1. Heat Ghee in a pressure cooker
2. When the ghee is hot, add mustard seeds and bring it to splutter
3. Add cumin seeds, fenugreek seeds until the seeds turn brown and the popping sound fastens
4. Add onion, turmeric powder, chili powder, curry leaves, Hing, paprika, and cook until the onion softens
5. Add tomato, lime juice and cook for another 5 minutes.
6. Wash toor dahl and soak in water while the tomato cooks
7. Add dahl and water to the pressure cooker.
9. Add sugar and salt and close lid to allow the Dahl to boil. Let 4-5 whistles blow.
10. Allow the steam to come out of the pressure cooker. When the lid of pressure cooker opens, garnish as desired.

Dahl is ready to be served hot as a soup or over a bed of white Basmati rice for an evening dish. Enjoy!

Thursday, November 13, 2008

Aloo Baigan (Potato and Eggplant)


1. 2 large eggplants
2. 3 Green onions, chopped
3. 1/2 tbspn garlic, minced
4. 1/4 tbspn ginger, minced
5. 2 small potatoes, peeled and cut into inches
6. Salt to taste
7. Paprika
8. 4-5 tbspns Olive oil
9. 1/2 bunch fresh coriander leaves, chopped finely
10. A pinch of Asafoetida (heeng)
11. 1 teaspoon mustard seeds
12. 1 teaspoon cumin seeds
13. 1/4 teaspoon turmeric powder

1. Heat olive oil in a large pot
2. When the oil is hot, add mustard seeds and let it pop.
3. When the mustard seeds start popping, add cumin seeds until it browns (in a few seconds)
4. Add green onion, garlic, and ginger.
5. When the green onions start to soften and you can smell the aroma of garlic, add turmeric powder, asafoetida, paprika. Cook for a few minutes so that the green onion absorbs the flavour of the spices.
5. When the spices are well mixed with the green onions, add potato and mix again.
6. Let the potatoes cook until the edges turn golden.
7. Now add eggplant. Turn the eggplant a few times in the pot to that the oil and spices are smeared on the eggplant. Make sure you don't mash the potatoes when you turn the eggplant.
8. Cook for 5-10 minutes and then add salt.
9. Cover and let simmer for about 20 minutes.
10. Add coriander leaves, turn heat off, and leave covered for another 10-15 minutes.
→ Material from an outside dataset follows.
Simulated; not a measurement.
{"formula": "PrNi2Sb2", "space_group": "P4/nmm", "property": "electric field gradients and quadrupole couplings", "method": {"name": "r²SCAN", "program": "our DFT code", "known_error": "In our tests on 74 crystals, 83 quadrupole couplings of various elements lay typically 10% from the measured ones, and within 25% four times in five, though small ones can be far off."}, "notes": ["The gradients are for atoms at rest. Vzz is the tensor's principal value of largest size. A coupling is the size of eQVzz/h, for the isotope's tabulated quadrupole moment Q (Stone, IAEA, INDC(NDS)-0833, 2021). A site's number counts its element's sites in the structure's order.", "Spin–orbit coupling is left out, which can move the gradients at and beside Sb. In our tests it moved some heavy elements' by next to nothing, and Bi's in Bi₂Se₃ by over half.", "In our tests on five metals of lanthanides with 4f in the core, each relaxed in both codes, our DFT code's and VASP's gradients at atoms other than the lanthanide and Pt differed by up to a quarter, and small ones and their asymmetries by more.", "Any hyperfine field from the 4f moments of Pr is left out.", "The remaining notes are on the crystal's structure and ground state.", "Pr is calculated as trivalent, with its 4f electrons held in the core, so their moment and levels are left out. Its PAW file is pslibrary's, regenerated with an added f projector that was set by agreement with VASP.", "The ground state's values with spin–orbit coupling are our DFT code's without it, plus the changes that VASP finds in r²SCAN, since our DFT code can't add it with our PAW files that hold 4f electrons in the core."], "caution": "Some of these results are doubtful; see the notes after them.", "values": {"sites": {"Pr": {"Vzz_1e21_V_per_m2": null}, "Ni1": {"Vzz_1e21_V_per_m2": -0.7, "asymmetry": 0.0, "isotope": "61Ni", "quadrupole_coupling_size_MHz": 2.75, "highest_NQR_line_MHz": 1.38}, "Ni2": {"Vzz_1e21_V_per_m2": -0.39, "asymmetry": 0.0, "isotope": "61Ni", "quadrupole_coupling_size_MHz": 1.53, "highest_NQR_line_MHz": 0.765}, "Sb1": {"Vzz_1e21_V_per_m2": -18.0, "asymmetry": 0.0, "Vzz_axis": "along c", "isotope": "121Sb", "quadrupole_coupling_size_MHz": 237, "highest_NQR_line_MHz": 71.1}, "Sb2": {"Vzz_1e21_V_per_m2": 0.41, "asymmetry": 0.0, "Vzz_axis": "along c (towards a neighbouring Ni)", "isotope": "121Sb", "quadrupole_coupling_size_MHz": 5.43, "highest_NQR_line_MHz": 1.63}}}, "structure": {"origin_choice": 2, "cell": {"a": 4.47, "c": 9.979}, "sites": [["Pr", "2c", 0.25, 0.25, 0.239], ["Ni", "2a", 0.75, 0.25, 0], ["Ni", "2c", 0.25, 0.25, 0.6222], ["Sb", "2b", 0.75, 0.25, 0.5], ["Sb", "2c", 0.25, 0.25, 0.8745]], "relaxed_in": "r²SCAN", "starting_structure": "a calculated one from the Materials Project"}, "ground_state": {"method": "r²SCAN", "program": "our DFT code", "energy_above_hull_meV_per_atom": 0, "magnetic_order_without_4f_moments": "none"}, "notes_on_the_results": {"notes": ["In 10²¹ V/m², Vzz comes out as +1.33 (asymmetry 0.00) at Pr. That isn't given as a value, since the 4f electrons are frozen as a round shell, which leaves out their own gradient.", "At Sb2, a coarser mesh of k-points changes the gradient by 5%.", "By Löwdin's projections, Sb1's p orbital along the axis of Vzz holds 1.32 electrons, and the two across it 1.10 each on average; Sb2's p orbital along the axis of Vzz holds 1.26 electrons, and the two across it 1.27 each on average. These counts move charge from anions to cations, so they compare only between sites with like neighbours, and to about 0.03 electron. In our tests such counts followed large changes of a gradient, but not always those of about 10%.", "The gradient at Ni1 and Ni2 is less sure than the known error says. In our repeats of gradients over 0.3 × 10²¹ V/m² that passed our other checks, our DFT code's and VASP's sizes differed by over a quarter at 17 of 48 sites of Ni and 12 of 44 of Ir, against 4% of all others.", "At Ni1 and Ni2, a coarser mesh of k-points may change the gradient by up to a quarter, or by 0.04 × 10²¹ V/m² where it is small.", "The remaining notes are on the crystal's structure and ground state.", "Learned potentials relaxed some other structures of this formula and put them higher, and DFT didn't calculate them, so one may still be lower."]}, "run_times": {"this_property": ["Our DFT code, r²SCAN single point with electric field gradients, 2 runs (10 atoms): 13 s (968 k-points) and 28 s (1,960 k-points) on 16 vCPUs (AMD EPYC).", "Our DFT code, r²SCAN single point (10 atoms, 432 k-points): 40 s on 4 vCPUs (AMD EPYC).", "Together these used 14 vCPU-minutes."]}}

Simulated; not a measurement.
{"formula": "GaP0.745As0.255", "space_group": "F-43m", "property": "random alloy", "of": {"alloy": "GaP1-xAsx", "x": 0.255}, "method": {"name": "r²SCAN on a special quasirandom cell of 110 atoms, at 0 K and without the entropy of mixing; the gap is HSE06's without spin–orbit coupling, self-consistent on one k-point, plus what a dense mesh adds in the end members, and with degenerate band edges averaged", "program": "The DFT code, and icet 4.0 for the arrangement", "known_error": "In our tests on 14 alloys of tetrahedral semiconductors, the gap (with spin–orbit coupling, where that was calculated) was on average 0.2 eV narrower than the measured one (mostly at low temperature); outside the nitrides the bowing was on average 0.1 eV off, and usually too small; and six alloys' interaction parameters lay on average 0.03 eV from those fitted to phase diagrams, usually above."}, "notes": ["A point with no name holds a band edge of an end member, and in the alloy may lie on a valley's slope.", "The distances are means over each shared site's 4 nearest atoms.", "Our list of phases has no other structure of this formula, so none was compared.", "Coordinates of k are in the reciprocal axes of the conventional cell."], "structure": {"cell": {"a": 5.505}, "sites": [["Ga", "4a", 0, 0, 0], [{"P": 0.745, "As": 0.255}, "4c", 0.25, 0.25, 0.25]], "relaxed_in": "r²SCAN", "starting_structure": "one between the relaxed GaP and GaAs, both begun in the structure of GaP, which is a measured one from the Crystallography Open Database"}, "values": {"band_gap_eV": 2.16, "band_gap_with_spin_orbit_eV": 2.11, "gap_type": "indirect", "valence_top_at": "Γ", "conduction_bottom_at": "near k = (0.85, 0, 0)", "least_direct_gap_eV": 2.4, "gaps_to_the_conduction_edge_at_other_points_eV": {"L": 2.28, "near k = (0.35, 0.35, 0.35)": 2.48}, "bowing_at_this_x_eV": 0.2, "end_members_gaps_in_this_structure_eV": {"GaP": 2.26, "GaAs": 1.35}, "mixing_energy_meV_per_atom": 4.6, "interaction_parameter_eV_per_shared_site": 0.049, "formation_energy_eV_per_atom": -0.503, "density_g_per_cm3": 4.46, "volume_Å3_per_atom": 20.85, "volume_above_vegards_law_percent": -0.1, "mean_nearest_neighbour_distances_Å": {"Ga–P": 2.37, "Ga–As": 2.43}}, "ground_state": {"method": "r²SCAN", "program": "dft", "energy_above_hull_meV_per_atom": 5}, "notes_on_the_results": {"notes": ["The gap with spin–orbit coupling is HSE06's, less the 0.05 eV that the coupling takes from r²SCAN's gap in this cell.", "The bowing is of the gap from Γ to near k = (0.85, 0, 0), which is 2.26 eV in GaP and 2.03 in GaAs.", "The structure is the supercell's average, in GaP's symmetry, and the atoms lie up to 0.10 Å from its sites. A learned potential took the relaxation's first steps, and DFT finished it.", "The formation energy is relative to α-Ga, black P (measured enthalpies start from red P or else from white P, which lies higher) and black As (not its usual form)."]}, "run_times": {"this_property": ["r²SCAN single point, 6 runs (2 atoms): from 1 s (9×9×9 k-mesh) to 9 s (440 k-points) on 4 vCPUs, summing to 26 s.", "r²SCAN relaxation, 2 runs (2 atoms, 3 steps): 2 s (7×7×7 k-mesh) and 3 s (6×6×6 k-mesh) on 4 vCPUs.", "r²SCAN relaxation (110 atoms, 2×2×2 k-mesh, 4 steps): 21 min on 16 vCPUs (AMD EPYC).", "r²SCAN single point with band energies, 7 runs (2 atoms): from 1 s (6×6×6 k-mesh, bands at 13 k-points) to 5 s (8×8×8 k-mesh, bands at 96 k-points) on 4 vCPUs, summing to 19 s.", "r²SCAN single point with band energies (110 atoms, 1 k-point, bands at 12 k-points): 17 min on 16 vCPUs (AMD EPYC).", "The learned potential PET-MAD, relaxations of the shaken end members, with the choice of their supercell (110 atoms): 67 s on 4 vCPUs (AMD EPYC).", "HSE06 single point with band energies, 4 runs (2 atoms, bands at 4 k-points): from 13 s (6×6×6 k-mesh) to 28 s (7×7×7 k-mesh) on 16 vCPUs (AMD EPYC), summing to 85 s.", "icet and the learned potential PET-MAD, search for a special quasirandom structure, and its relaxation to start DFT from (110 atoms): 36 s on 4 vCPUs (Intel Xeon).", "r²SCAN+SOC single point with band energies, 2 runs (2 atoms, 55 k-points, bands at 4 k-points): 11 to 14 s each on 4 vCPUs (AMD EPYC).", "r²SCAN+SOC single point with band energies (110 atoms, 1 k-point, bands at 2 k-points): 64 min on 16 vCPUs (AMD EPYC).", "HSE06 single point with unfolded bands (110 atoms, 1 k-point, bands at 4 k-points): 66 min on 32 vCPUs (Intel Xeon).", "Together these used 63 vCPU-hours.", "Its runs, timed or not, include those on its pure end members."]}}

Serve hot with Roti or Paranthas.
An Indian delight!

Wednesday, November 12, 2008


Falafel is popular vegetarian snack in the Middle Eastern countries. Vendors sell it on the streets as fast food. As a main dish, it is served as a sandwich, stuffed in pita bread with lettuce, tomatoes, and tahini. As an appetizer, it is served on a salad, or with hummus and tahini.

1. 1 can chickpeas
2. 4-5 spoons all purpose flour
3. 2-3 tbspns fresh coriander leaves, chopped
4. 1 medium sized onion
5. 1 teaspoon paprika
6. 2-3 teaspoons salt
7. 1 teaspoon coriander powder
8. 1-2 teaspoon cumin seeds
9. 1-2 tbspns garlic, minced
10. 1 tbspn ginger, minced
11. 1 litre olive oil for frying

1. Mix ingredients 1-10 in a blender or food processor and blend until a thick paste is formed.
2. Form small balls of the paste and fry in hot oil until brown.

Serve with Tahini or hummus. Garnish as desired!
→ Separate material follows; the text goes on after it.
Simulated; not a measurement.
{"formula": "Rb3PaPu2Te6", "space_group": "C2/m", "property": "magnetic ground state among collinear orders", "method": {"name": "r²SCAN+rVV10", "program": "dft", "known_error": "On compounds of Ce, Yb and the actinides in our tests, it told rightly whether a magnet has a net moment or is an antiferromagnet in 29 of 41, and gave moments to 30 of 43 that have no magnetic order."}, "notes": ["The moments are spins alone, and a site's is that within a sphere whose radius is about 0.4 of its atom's shortest bond.", "A label such as Te1 counts that element's sites, in the structure's order.", "The values with spin–orbit coupling rest on a further run, with no atom moved and the spins started along c. All the others leave it out. A small change in an actinide's spin doesn't show that the coupling matters little.", "The polarisation is averaged over about 0.1 eV.", "Few compounds of Pa have been made, so a missing competing phase is likelier than usual.", "A partly filled 5f shell has several states in r²SCAN, and a calculation can end in one that is up to 0.1 eV per atom above the lowest, with another gap and another ranking of the magnetic orders. In our tests, r²SCAN's volumes for metals with moments on uranium, plutonium or americium ran from 6% too small to 15% too large.", "The moments on protactinium and plutonium are the spins alone, without the orbital moment, which opposes the spin and is usually as large or larger. The real moments on protactinium and plutonium, and their order, may be quite different, and in many such metals they vanish. With five 5f electrons plutonium's real moment is about 1 μB at most, and with six it is zero, so a larger spin here doesn't mean a larger real moment.", "r²SCAN+rVV10 can give a metal moments that are too large, or that the real one lacks, and can choose the wrong order."], "caution": "Some of these results are doubtful; see the notes after them.", "structure": {"cell": {"a": 7.999, "b": 13.825, "c": 8.816, "beta": 107.62}, "sites": [["Rb", "2a", 0, 0, 0], ["Rb", "4g", 0, 0.3309, 0], ["Pa", "2d", 0, 0.5, 0.5], ["Pu", "4h", 0, 0.1666, 0.5], ["Te", "4i", 0.2435, 0, 0.706], ["Te", "8j", 0.2311, 0.3373, 0.7053]], "relaxed_in": "r²SCAN+rVV10", "starting_structure": "a calculated one from the Alexandria database"}, "values": {"magnetic_order": "ferromagnetic", "kind_of_order_is_decided_in_this_method": true, "net_moment_μB_per_formula_unit": 12.0, "magnetisation_T": 0.3, "site_moments_μB": {"Pa": 1.19, "Pu": 5.24, "Te1": -0.06, "Te2": -0.06}, "spin_polarisation_at_fermi_level_percent": 100, "whole_band_gap_of_the_insulating_spin_eV": 2.33, "with_spin_orbit": {"sizes_of_spin_moments_μB": {"Pa": 1.09, "Pu": 5.04}, "net_spin_moment_μB_per_formula_unit": 11.62}, "without_it_on_the_same_k_points": {"sizes_of_spin_moments_μB": {"Pa": 1.19, "Pu": 5.24}, "net_spin_moment_μB_per_formula_unit": 12.0}, "list_of_orders": [{"order": "parallel spins", "energy_meV_per_magnetic_atom": 0}, {"order": "spins opposed in none of the Pu–Pu pairs at 4.61 Å and all of the Pa–Pu pairs at 8.81 Å", "energy_meV_per_magnetic_atom": 1.8}, {"order": "spins opposed in 1/3 of the Pu–Pu pairs at 4.61 Å and 1/4 of the Pa–Pu pairs at 8.81 Å", "energy_meV_per_magnetic_atom": 5.9}, {"order": "spins opposed in all of the Pu–Pu pairs at 4.61 Å and half of the Pa–Pu pairs at 8.81 Å", "energy_meV_per_magnetic_atom": 20}, {"order": "Pa opposed to Pu (spins opposed in none of the Pu–Pu pairs at 4.61 Å and all of the Pa–Pu pairs at 8.81 Å) (0.9 μB on Pa)", "energy_meV_per_magnetic_atom": 59}]}, "ground_state": {"method": "r²SCAN+rVV10", "program": "dft", "energy_above_hull_meV_per_atom": 0}, "notes_on_the_results": {"notes": ["By their coarse meshes of k-points, the list's energies can be several meV off.", "This is the lowest state found from 17 collinear starts. The list's distances and energies, per Pa or Pu atom, are from rougher runs with fewer k-points, on the structure relaxed from parallel spins. With the full k-points, and relaxed only where that promised a gain, the best other state lies 4.7 meV per Pa or Pu atom higher. The list leaves out further states, from +6.6 up.", "The ground state's Fermi level lies less than 0.1 eV above a gap of about 0.4 eV, with 1 electron between them for every 12 atoms. It is a half-metal, with its gap in the minority spin. DFT can miss strong correlation in the 5f bands of protactinium and plutonium, so the real states at the Fermi level may be quite different."]}}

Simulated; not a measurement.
{"formula": "La2Mg4NiCu", "space_group": "Amm2", "property": "relaxed structure and formation energy", "method": {"name": "r²SCAN", "program": "dft", "known_error": "On alloys and other crystals with few anions or none in our tests, it missed measured formation enthalpies by 0.05 eV per atom and volumes by 1.5% on average. Its competing phases and elements may have used one too. Put on one zero, their energies agreed within 0.13 meV per atom in nine of ten, but about one magnetic run in fifty ended in another state."}, "notes": ["A learned potential took the relaxation's first steps, and DFT finished it. No distortion of lower symmetry was looked for, except any that an order of spins or orbitals brings, so the crystal may be unstable against one.", "The hull is built from a list of measured and predicted phases of these elements, in the same method. Most of those were relaxed by a learned potential and then loosely by DFT, which in a few left the potential's cell as it was.", "In our tests the cohesive energies of 22 transition metals missed by 0.4 eV per atom on average, and a compound carries its elements' errors in proportion.", "The states at the Fermi level are averaged over about 0.1 eV.", "A label such as La1 counts that element's sites, in the structure's order.", "Our list of phases has no other structure of this formula, so none was compared."], "structure": {"cell": {"a": 8.126, "b": 4.45, "c": 10.114}, "sites": [["La", "2a", 0, 0, 0], ["La", "2b", 0.5, 0, 0.1042], ["Mg", "4c", 0.1909, 0, 0.7071], ["Mg", "4c", 0.3005, 0, 0.3933], ["Ni", "2a", 0, 0, 0.265], ["Cu", "2b", 0.5, 0, 0.8185]], "relaxed_in": "r²SCAN", "before_relaxation": {"source": "a calculated one from the Open Quantum Materials Database", "space_group": "Amm2", "cell": {"a": 8.244, "b": 4.312, "c": 10.231}, "sites": [["La", "2a", 0, 0, 0], ["La", "2b", 0.5, 0, 0.1163], ["Mg", "4c", 0.191, 0, 0.7109], ["Mg", "4c", 0.3005, 0, 0.4046], ["Ni", "2a", 0, 0, 0.2826], ["Cu", "2b", 0.5, 0, 0.8269]]}}, "values": {"formation_energy_eV_per_atom": -0.192, "energy_above_hull_meV_per_atom": 0, "cohesive_energy_eV_per_atom": 3.1, "band_gap_eV": 0.0, "states_at_fermi_level_per_eV_per_atom": 0.46, "unenhanced_sommerfeld_coefficient_mJ_per_K2_per_mol_of_atoms": 1.08, "density_g_per_cm3": 4.52, "volume_Å3_per_atom": 22.86, "magnetic_order": "none", "dimensions_of_bonding": 3, "is_polar": true, "nearest_neighbours_Å": {"La–Ni": 2.68, "Mg–Cu": 2.75, "Mg–Ni": 2.77, "La–Cu": 2.89}, "neighbours": {"La1": "3 Ni (1 at 2.68 and 2 at 3.26 Å) and 10 Mg (2 at 3.34, 4 at 3.43 and 4 at 3.48 Å)", "La2": "3 Cu (1 at 2.89 and 2 at 3.11 Å) and 10 Mg (2 at 3.34, 4 at 3.48 and 4 at 3.51 Å)", "Mg1": "1 Cu at 2.75 Å, 2 Ni at 2.78 Å, 4 Mg (2 at 3.05, 1 at 3.10 and 1 at 3.30 Å) and 5 La (1 at 3.34, 2 at 3.43 and 2 at 3.51 Å)", "Mg2": "1 Ni at 2.77 Å, 2 Cu at 2.85 Å, 4 Mg (2 at 3.05, 1 at 3.24 and 1 at 3.30 Å) and 5 La (1 at 3.34 and 4 at 3.48 Å)", "Ni": "3 La (1 at 2.68 and 2 at 3.26 Å) and 6 Mg (2 at 2.77 and 4 at 2.78 Å)", "Cu": "6 Mg (2 at 2.75 and 4 at 2.85 Å) and 3 La (1 at 2.89 and 2 at 3.11 Å)"}, "lowest_mixture_of_other_formulas": [{"formula": "LaMg2Cu", "space_group": "Cmcm", "share_of_atoms": 0.5, "formation_energy_eV_per_atom": -0.171, "structure_is_from": "OQMD"}, {"formula": "LaMg2Ni", "space_group": "Cmcm", "share_of_atoms": 0.5, "formation_energy_eV_per_atom": -0.208, "structure_is_from": "the Materials Project"}], "energy_above_that_mixture_meV_per_atom": -2}, "notes_on_the_results": {"notes": ["The formation energy is relative to double hcp La, hcp Mg, ferromagnetic fcc Ni and fcc Cu.", "No lower state came from starting with parallel or opposed spins."]}, "run_times": {"relaxation_and_ground_state": ["The learned potential PET-OMat, first guess at the structure, which DFT may not use (8 atoms): 7 s on 4 vCPUs (Intel Xeon).", "r²SCAN single point, 8 runs (8 atoms): from 16 s (240 k-points, light settings) to 44 s (480 k-points) on 4 vCPUs (AMD EPYC), summing to 4.3 min.", "r²SCAN single point, 4 runs (16 atoms, spin-polarised, light settings): from 30 s (120 k-points) to 42 s (128 k-points) on 16 vCPUs (AMD EPYC), summing to 2.3 min.", "r²SCAN relaxation (8 atoms, 240 k-points, 7 steps): 18 s on 16 vCPUs (AMD EPYC).", "r²SCAN single point with band energies (8 atoms, 240 k-points, bands at 222 k-points): 20 s on 16 vCPUs (AMD EPYC).", "Together these used 65 vCPU-minutes."]}}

Tuesday, November 11, 2008

Thai Green Curry with Shrimp

Thai food is popular cuisine in many Western countries such as Canada. Thai Food is known for being hot and spicy and its balance of five fundamental flavors in the dish - hot (spicy), sour, sweet, salty and bitter (optional). Thai recipes enthusiastic use fresh (rather than dried) herbs (lemon grass, galangal) and spices as well as fish sauce.Although popularly considered as a single cuisine, Thai food would be more accurately described as four regional cuisines corresponding to the four main regions of the country: Northern, Northeastern, Central, Southern, each cuisine sharing similar foods or derived from those of neighboring countries. Southern curries, for example, tend to contain coconut milk and fresh turmeric, while northeastern dishes often include lime juice.
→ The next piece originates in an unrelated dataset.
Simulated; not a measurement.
{"formula": "LaSbS2Br2", "space_group": "P2_1/c", "property": "point defect", "of": {"defect": "Te on Sb's site", "site": ["Sb", "4e", 0.2328, 0.0464, 0.9569]}, "method": {"name": "r²SCAN+rVV10 supercell at one k-point, searched from several starting structures in PBEsol, corrected for its size, and set against HSE06's band edges", "program": "VASP 6.6.1, with our DFT code for the band edges and the permittivity, and pydefect 0.10.1 for the correction"}, "notes": ["Charges from +1 to −1 were calculated, in a supercell of 96 atoms whose images lie 12.7 Å apart. There, at one mean-value k-point, away from Γ, VASP relaxed 13 defect structures with PBEsol, and then, with r²SCAN+rVV10, the best at each charge that the defect held. A relaxation stops, often at its first step in the second functional, once it is predicted to gain under 4 meV more in the first or 8 meV in the second, and that gain is counted. One that runs out of steps may have up to 50 meV left. The size correction (after Kumagai and Oba) uses a static permittivity of 9.7 to 13.4 by axis. Of two sites it is on the one that is lowest at a charge of +1, by 0.09 eV in PBEsol. Its other charges were started only there, and on another site its levels may differ.", "The remaining notes are on the crystal's structure and ground state.", "The gap in r²SCAN+rVV10 is typically 20 to 30% too narrow, by our tests."], "caution": "Some of these results are doubtful; see the notes after them.", "structure": {"cell": {"a": 8.796, "b": 9.226, "c": 17.235, "beta": 104.43}, "sites": [["La", "4e", 0.1125, 0.1307, 0.2354], ["La", "4e", 0.3775, 0.6239, 0.256], ["Sb", "4e", 0.2277, 0.6584, 0.9462], ["Sb", "4e", 0.2328, 0.0464, 0.9569], ["S", "4e", 0.0287, 0.6498, 0.4492], ["S", "4e", 0.1613, 0.6699, 0.8017], ["S", "4e", 0.1644, 0.0703, 0.8121], ["S", "4e", 0.4262, 0.6481, 0.4483], ["Br", "4e", 0.0532, 0.617, 0.1261], ["Br", "4e", 0.3375, 0.5668, 0.6573], ["Br", "4e", 0.3419, 0.1801, 0.6647], ["Br", "4e", 0.4223, 0.1208, 0.3685]], "relaxed_in": "r²SCAN+rVV10", "starting_structure": "a measured one from the Crystallography Open Database"}, "values": {"host_band_gap_eV": 2.99, "stable_charges": [1, 0, -1], "transition_levels": [{"charges": "+1/0", "above_valence_band_eV": 1.53, "below_conduction_band_eV": 1.46}, {"charges": "0/-1", "above_valence_band_eV": 1.75, "below_conduction_band_eV": 1.24}], "formation_energy_with_fermi_level_at_valence_band_top_eV": {"+1": -0.44, "0": 1.09, "-1": 2.84}, "formation_energy_with_fermi_level_in_mid_gap_eV": 1.05, "growth_for_these_energies": {"favours_the_defect": "most", "chemical_potentials_from_elements_at_0_K_eV": {"Te": 0.0, "Sb": -0.45}, "in_equilibrium_with": ["Br₂ gas at 1000 K and 1 bar", "elemental Te", "solid LaS₂ from the Materials Project"]}, "unpaired_electrons": {"+1": 0, "0": 1, "-1": 0}, "capture_of_a_carrier": {"charge_before": 0, "captures": "hole", "zero_phonon_line_eV": 1.53, "relaxation_energy_eV": 0.83, "mean_phonon_energy_meV": 17, "huang_rhys_factor": 49.3, "classical_barrier_to_nonradiative_capture_eV": 0.15, "emission_peak_if_radiative_eV": 0.7, "emission_width_at_300_K_eV": 0.5}}, "ground_state": {"method": "r²SCAN+rVV10", "program": "our DFT code", "energy_above_hull_meV_per_atom": 0, "magnetic_order": "none"}, "notes_on_the_results": {"notes": ["Aligned by the mean electrostatic potential, HSE06's valence-band top lies 0.31 eV below r²SCAN+rVV10's, and its conduction-band bottom 0.23 eV above r²SCAN+rVV10's, whose gap is 2.46 eV with the supercell's settings. These values leave out spin–orbit coupling, which narrows the ground state's gap by 0.07 eV. Unless it is said below, a deep level stays put while those edges move, so its depth changes by that edge's shift.", "At a charge of +1, it has 3 S at 2.37 to 2.45 Å, where Sb had 3 S at 2.43 to 2.53 Å. At a charge of 0, with one unpaired electron and 53% of the atoms' spin on one Te, it has 2 S at 2.36 Å, where Sb had 3 S at 2.43 to 2.53 Å (of which 1 S is now 2.95 Å away), and lies 0.3 Å off the site. At a charge of −1, it has 2 S at 2.37 to 2.42 Å, where Sb had 3 S at 2.43 to 2.53 Å (of which 1 S is now 3.50 Å away), and lies 0.9 Å off the site.", "At a charge of 0 the defect can capture a hole from the valence-band top, which frees 1.53 eV. The atoms then move, by 8.2 amu^½ Å in mass-weighted distance, and give 0.83 eV to phonons, so the emission peaks at 0.70 eV. Of that relaxation, 0.12 eV is the correction for the cell's size, mostly for the ions' polarisation beyond it. The motion and its forces are only those within the cell. By the forces that set off that motion, the phonons' mean energy is 17 meV, and so the Huang–Rhys factor is 49. That makes the band 0.28 eV wide at half its height in the cold, and 0.50 eV at 300 K. The two states' parabolas cross 0.15 eV up, which is the classical barrier to capture without light. Any error in HSE06's gap passes into these energies. Stiff modes rule the phonons' mean energy, so the Huang–Rhys factor is a lower bound. The hole is taken from its band's edge, though by this method it first traps itself in this crystal, by perhaps 0.19 eV, which would lower the zero-phonon line by as much. In our tests in GaN, this method's emission peaks were 0.15 to 0.9 eV too low.", "Br₂ is taken as no richer than at 1000 K and 1 bar, and all else is at 0 K. With the Fermi level less than 0.44 eV above the valence-band top, or less than 0.15 eV below the conduction-band bottom, its energy is below zero, so it would form until it had pushed the Fermi level back.", "The charge 0 is stable by only 0.11 eV, which is within this method's error, so it may not be stable at all. Only the nearest neighbours are listed, so longer bonds may be left out. HSE06 often makes so wide a gap too narrow, by a few tenths of an eV or, in the widest, by over 2 eV, so levels may lie further from one edge or both than is given, and one just inside the true gap may be missed. The edges' error also passes into the formation energies of charged states, and of those with a shallow or localised carrier."], "on_the_method": {"known_error": "Twenty donors' levels were 0.15 eV from measured ones on average, but the seven deeper than 0.1 eV were 0.4 off and the worst 1.4; formation energies were 0.5 eV off for Schottky and Frenkel pairs, nearly all in halides, and a like calculation of neutral oxygen vacancies was 0.8 eV off."}}, "run_times": {"this_property": ["Our DFT code, r²SCAN single point, 2 runs (48 atoms): 24 s (36 k-points) and 37 s (12 k-points) on 16 vCPUs.", "Our DFT code, r²SCAN single point with band energies, 2 runs (48 atoms, 12 k-points): 36 s (bands at 38 k-points) and 37 s (bands at 37 k-points) on 16 vCPUs (AMD EPYC).", "Our DFT code, HSE06 single point with band energies (48 atoms, 4 k-points, bands at 3 k-points): 15 min on 32 vCPUs (Intel Xeon).", "Our DFT code, r²SCAN single point with band energies (48 atoms, 16 k-points, bands at 4 k-points): 39 s on 16 vCPUs (Intel Xeon).", "Our DFT code, r²SCAN DFPT Γ-point phonons, permittivity and Born charges with their ground state (48 atoms, 12 k-points, further k-points of its own for the field's response): 15 min on 16 vCPUs (Intel Xeon).", "pydefect, finite-size charge corrections, 14 runs: 2 to 3 s each on 4 vCPUs, summing to 32 s.", "Its runs, timed or not, include those on the perfect crystal, and any on an element, but not those behind its hull of competing phases."]}}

This recipe mixes the Southern and northeastern style of cooking.

Serves 4. No preparation required.

1. 1 can or 400 ml coconut milk
2. 3-4 tablespoons sugar
3. 3 Red bell peppers, chopped in sqaures
4. 1 tbspn lemon juice
5. 2-3 tbspn olive oil
6. 1 medium onion, finely chopped
7. 2-3 tbspn Fresh Coriander leaves, finely chopped.
8. 2-3 tbsps Thai Green curry paste

1. Heat 2 tbsps olive oil in a pan.
2. Add cocunut milk and green curry paste to the oil.
3. Add 1 cup water and mix well until a smooth paste is formed.
4. Heat until the liquid comes to a boil.
5. Add onion, bell pepper, sugar, lime juice, and shrimp.
6. Cook for 15 minutes or until shrimp turns pink and bell pepper softens.
7. Garnish with coriander leaves.

Serve hot over pilaf rice.

Pilaf with Fresh Curry Leaves

Pilaf, also called polao, pilau or pulao, is a rice dish cooked in oil, and then in a seasoned broth. Depending on the local cuisine it may also contain a variety of meat and vegetables. Pilaf a common food in South east Asia, and particularly India. Pilaf can be eaten alone or topped with any curry to add to the flavour.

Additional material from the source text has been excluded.